Task to carry out >> Copy the data. Keep every character as given.

[Given material Boundary: Start]

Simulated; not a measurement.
{"formula": "La2Mg3Al", "space_group": "R-3m", "property": "plasma frequency and Fermi velocity", "method": {"name": "r²SCAN", "program": "The DFT code and BoltzTraP2 26.3.1", "known_error": "In our tests on 28 metals, its plasma frequencies missed the measured ones by 13% in the median and were mostly too high, most of all in the magnets Fe and FeSn, at 1.7 and 2.6 times the measured."}, "notes": ["BoltzTraP2 interpolated the bands from 146 irreducible k-points. The sums over the Fermi surface are at 300 K, without spin–orbit coupling. The plasma frequency is Drude's, unscreened. All electrons are taken to have one mean free path λ, which isn't calculated. Correlations that make electrons heavier are left out."], "structure": {"cell": {"a": 5.979, "c": 15.38}, "sites": [["La", "6c", 0, 0, 0.3658], ["Mg", "9d", 0.5, 0, 0.5], ["Al", "3a", 0, 0, 0]], "relaxed_in": "r²SCAN", "starting_structure": "a calculated one from the Alexandria database"}, "values": {"plasma_frequency_eV": 3.77, "rms_fermi_velocity_1e5_m_per_s": 4.71, "resistivity_times_mean_free_path_1e-16_ohm_m2": 17.5, "lowest_plasma_frequency_eV": 3.29, "highest_plasma_frequency_eV": 4.59, "resistivity_times_mean_free_path_along_best_axis_1e-16_ohm_m2": 12.4, "resistivity_times_mean_free_path_along_worst_axis_1e-16_ohm_m2": 21.9}, "ground_state": {"method": "r²SCAN", "program": "dft", "energy_above_hull_meV_per_atom": 14, "magnetic_order": "none"}, "notes_on_the_results": {"notes": ["The plasma frequency is 3.29 eV in the ab plane and 4.59 along c, with a root mean square of 3.77. On their own k-mesh, these sums have 0.65 states per eV and atom at the Fermi level.", "The resistivity times λ is 21.9 × 10⁻¹⁶ Ω m² in the ab plane and 12.4 along c, with a harmonic mean of 17.5."]}, "run_times": {"this_property": ["r²SCAN single point with band energies, 2 runs (6 atoms, 7×7×7 k-mesh): 11 s (bands at 55 k-points) and 13 s (bands at 146 k-points) on 4 vCPUs (AMD EPYC).", "r²SCAN single point with band energies (6 atoms, 7×7×7 k-mesh, bands at 320 k-points): 7 s on 16 vCPUs (AMD EPYC).", "BoltzTraP2, band interpolation and Boltzmann transport, 2 runs (6 atoms, 5 bands): 4 s (55 irreducible k-points) and 4 s (146 irreducible k-points) on 4 vCPUs (AMD EPYC).", "Together these used 4.0 vCPU-minutes."]}}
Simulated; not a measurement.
{"formula": "NiIrGe", "space_group": "Pnma", "property": "plasma frequency and Fermi velocity", "method": {"name": "r²SCAN", "program": "The DFT code and BoltzTraP2 26.3.1", "known_error": "In our tests on 28 metals, its plasma frequencies missed the measured ones by 13% in the median and were mostly too high, most of all in the magnets Fe and FeSn, at 1.7 and 2.6 times the measured."}, "notes": ["BoltzTraP2 interpolated the bands from 3978 irreducible k-points. The sums over the Fermi surface are at 300 K, without spin–orbit coupling. The plasma frequency is Drude's, unscreened. All electrons are taken to have one mean free path λ, which isn't calculated. Correlations that make electrons heavier are left out.", "These are the figures of the magnetic order that is given, and can change much with that order."], "caution": "The crystal's structure or ground state is in some doubt; see the notes after the results.", "values": {"plasma_frequency_eV": 3.24, "rms_fermi_velocity_1e5_m_per_s": 2.91, "resistivity_times_mean_free_path_1e-16_ohm_m2": 15.7, "lowest_plasma_frequency_eV": 3.05, "highest_plasma_frequency_eV": 3.44, "resistivity_times_mean_free_path_along_best_axis_1e-16_ohm_m2": 13.7, "resistivity_times_mean_free_path_along_worst_axis_1e-16_ohm_m2": 18.1, "spin_polarisation_of_current_percent": 19}, "structure": {"cell": {"a": 5.2, "b": 3.937, "c": 7.637}, "sites": [["Ni", "4c", 0.038, 0.25, 0.216], ["Ir", "4c", 0.1834, 0.25, 0.5628], ["Ge", "4c", 0.195, 0.25, 0.888]], "relaxed_in": "r²SCAN", "starting_structure": "a calculated one from the Alexandria database"}, "ground_state": {"method": "r²SCAN", "program": "dft", "energy_above_hull_meV_per_atom": 71, "magnetic_order": "ferromagnetic", "kind_of_order_is_decided_in_this_method": false}, "notes_on_the_results": {"notes": ["The plasma frequency is 3.44 eV along a, 3.20 along b and 3.05 along c, with a root mean square of 3.24.", "The resistivity times λ is 13.7 × 10⁻¹⁶ Ω m² along a, 15.9 along c and 18.1 along b, with a harmonic mean of 15.7.", "The mean plasma frequency is 2.49 eV for the majority spin and 2.06 eV for the minority spin, which add in squares. In these sums the two spins have 0.22 and 0.39 states per eV and atom, with root-mean-square velocities of 3.75 and 2.32 × 10⁵ m/s. With one relaxation time, the current's spin polarisation is 19%, in favour of the majority spin.", "The remaining notes are on the crystal's structure and ground state.", "The magnetic order is undecided, since the lowest states are too close to rank with confidence. DFT often gives a metal weak moments that the real one lacks, so this one's may not be real."]}, "run_times": {"this_property": ["r²SCAN single point with band energies, 19 runs (12 atoms, 672 k-points, spin-polarised): from 26 s (bands at 96 k-points) to 59 s (bands at 497 k-points) on 16 vCPUs (AMD EPYC), summing to 12 min.", "BoltzTraP2, band interpolation and Boltzmann transport, 4 runs (12 atoms, 15 bands): from 7 s (230 irreducible k-points) to 19 s (1,488 irreducible k-points) on 4 vCPUs (AMD EPYC), summing to 42 s.", "BoltzTraP2, band interpolation and Boltzmann transport (12 atoms, 15 bands, 3,978 irreducible k-points): 63 s on 32 vCPUs (Intel Xeon).", "Together these used 3.9 vCPU-hours."]}}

[Given material Boundary: End]

Task solution >>
Simulated; not a measurement.
{"formula": "La2Mg3Al", "space_group": "R-3m", "property": "plasma frequency and Fermi velocity", "method": {"name": "r²SCAN", "program": "The DFT code and BoltzTraP2 26.3.1", "known_error": "In our tests on 28 metals, its plasma frequencies missed the measured ones by 13% in the median and were mostly too high, most of all in the magnets Fe and FeSn, at 1.7 and 2.6 times the measured."}, "notes": ["BoltzTraP2 interpolated the bands from 146 irreducible k-points. The sums over the Fermi surface are at 300 K, without spin–orbit coupling. The plasma frequency is Drude's, unscreened. All electrons are taken to have one mean free path λ, which isn't calculated. Correlations that make electrons heavier are left out."], "structure": {"cell": {"a": 5.979, "c": 15.38}, "sites": [["La", "6c", 0, 0, 0.3658], ["Mg", "9d", 0.5, 0, 0.5], ["Al", "3a", 0, 0, 0]], "relaxed_in": "r²SCAN", "starting_structure": "a calculated one from the Alexandria database"}, "values": {"plasma_frequency_eV": 3.77, "rms_fermi_velocity_1e5_m_per_s": 4.71, "resistivity_times_mean_free_path_1e-16_ohm_m2": 17.5, "lowest_plasma_frequency_eV": 3.29, "highest_plasma_frequency_eV": 4.59, "resistivity_times_mean_free_path_along_best_axis_1e-16_ohm_m2": 12.4, "resistivity_times_mean_free_path_along_worst_axis_1e-16_ohm_m2": 21.9}, "ground_state": {"method": "r²SCAN", "program": "dft", "energy_above_hull_meV_per_atom": 14, "magnetic_order": "none"}, "notes_on_the_results": {"notes": ["The plasma frequency is 3.29 eV in the ab plane and 4.59 along c, with a root mean square of 3.77. On their own k-mesh, these sums have 0.65 states per eV and atom at the Fermi level.", "The resistivity times λ is 21.9 × 10⁻¹⁶ Ω m² in the ab plane and 12.4 along c, with a harmonic mean of 17.5."]}, "run_times": {"this_property": ["r²SCAN single point with band energies, 2 runs (6 atoms, 7×7×7 k-mesh): 11 s (bands at 55 k-points) and 13 s (bands at 146 k-points) on 4 vCPUs (AMD EPYC).", "r²SCAN single point with band energies (6 atoms, 7×7×7 k-mesh, bands at 320 k-points): 7 s on 16 vCPUs (AMD EPYC).", "BoltzTraP2, band interpolation and Boltzmann transport, 2 runs (6 atoms, 5 bands): 4 s (55 irreducible k-points) and 4 s (146 irreducible k-points) on 4 vCPUs (AMD EPYC).", "Together these used 4.0 vCPU-minutes."]}}
Simulated; not a measurement.
{"formula": "NiIrGe", "space_group": "Pnma", "property": "plasma frequency and Fermi velocity", "method": {"name": "r²SCAN", "program": "The DFT code and BoltzTraP2 26.3.1", "known_error": "In our tests on 28 metals, its plasma frequencies missed the measured ones by 13% in the median and were mostly too high, most of all in the magnets Fe and FeSn, at 1.7 and 2.6 times the measured."}, "notes": ["BoltzTraP2 interpolated the bands from 3978 irreducible k-points. The sums over the Fermi surface are at 300 K, without spin–orbit coupling. The plasma frequency is Drude's, unscreened. All electrons are taken to have one mean free path λ, which isn't calculated. Correlations that make electrons heavier are left out.", "These are the figures of the magnetic order that is given, and can change much with that order."], "caution": "The crystal's structure or ground state is in some doubt; see the notes after the results.", "values": {"plasma_frequency_eV": 3.24, "rms_fermi_velocity_1e5_m_per_s": 2.91, "resistivity_times_mean_free_path_1e-16_ohm_m2": 15.7, "lowest_plasma_frequency_eV": 3.05, "highest_plasma_frequency_eV": 3.44, "resistivity_times_mean_free_path_along_best_axis_1e-16_ohm_m2": 13.7, "resistivity_times_mean_free_path_along_worst_axis_1e-16_ohm_m2": 18.1, "spin_polarisation_of_current_percent": 19}, "structure": {"cell": {"a": 5.2, "b": 3.937, "c": 7.637}, "sites": [["Ni", "4c", 0.038, 0.25, 0.216], ["Ir", "4c", 0.1834, 0.25, 0.5628], ["Ge", "4c", 0.195, 0.25, 0.888]], "relaxed_in": "r²SCAN", "starting_structure": "a calculated one from the Alexandria database"}, "ground_state": {"method": "r²SCAN", "program": "dft", "energy_above_hull_meV_per_atom": 71, "magnetic_order": "ferromagnetic", "kind_of_order_is_decided_in_this_method": false}, "notes_on_the_results": {"notes": ["The plasma frequency is 3.44 eV along a, 3.20 along b and 3.05 along c, with a root mean square of 3.24.", "The resistivity times λ is 13.7 × 10⁻¹⁶ Ω m² along a, 15.9 along c and 18.1 along b, with a harmonic mean of 15.7.", "The mean plasma frequency is 2.49 eV for the majority spin and 2.06 eV for the minority spin, which add in squares. In these sums the two spins have 0.22 and 0.39 states per eV and atom, with root-mean-square velocities of 3.75 and 2.32 × 10⁵ m/s. With one relaxation time, the current's spin polarisation is 19%, in favour of the majority spin.", "The remaining notes are on the crystal's structure and ground state.", "The magnetic order is undecided, since the lowest states are too close to rank with confidence. DFT often gives a metal weak moments that the real one lacks, so this one's may not be real."]}, "run_times": {"this_property": ["r²SCAN single point with band energies, 19 runs (12 atoms, 672 k-points, spin-polarised): from 26 s (bands at 96 k-points) to 59 s (bands at 497 k-points) on 16 vCPUs (AMD EPYC), summing to 12 min.", "BoltzTraP2, band interpolation and Boltzmann transport, 4 runs (12 atoms, 15 bands): from 7 s (230 irreducible k-points) to 19 s (1,488 irreducible k-points) on 4 vCPUs (AMD EPYC), summing to 42 s.", "BoltzTraP2, band interpolation and Boltzmann transport (12 atoms, 15 bands, 3,978 irreducible k-points): 63 s on 32 vCPUs (Intel Xeon).", "Together these used 3.9 vCPU-hours."]}}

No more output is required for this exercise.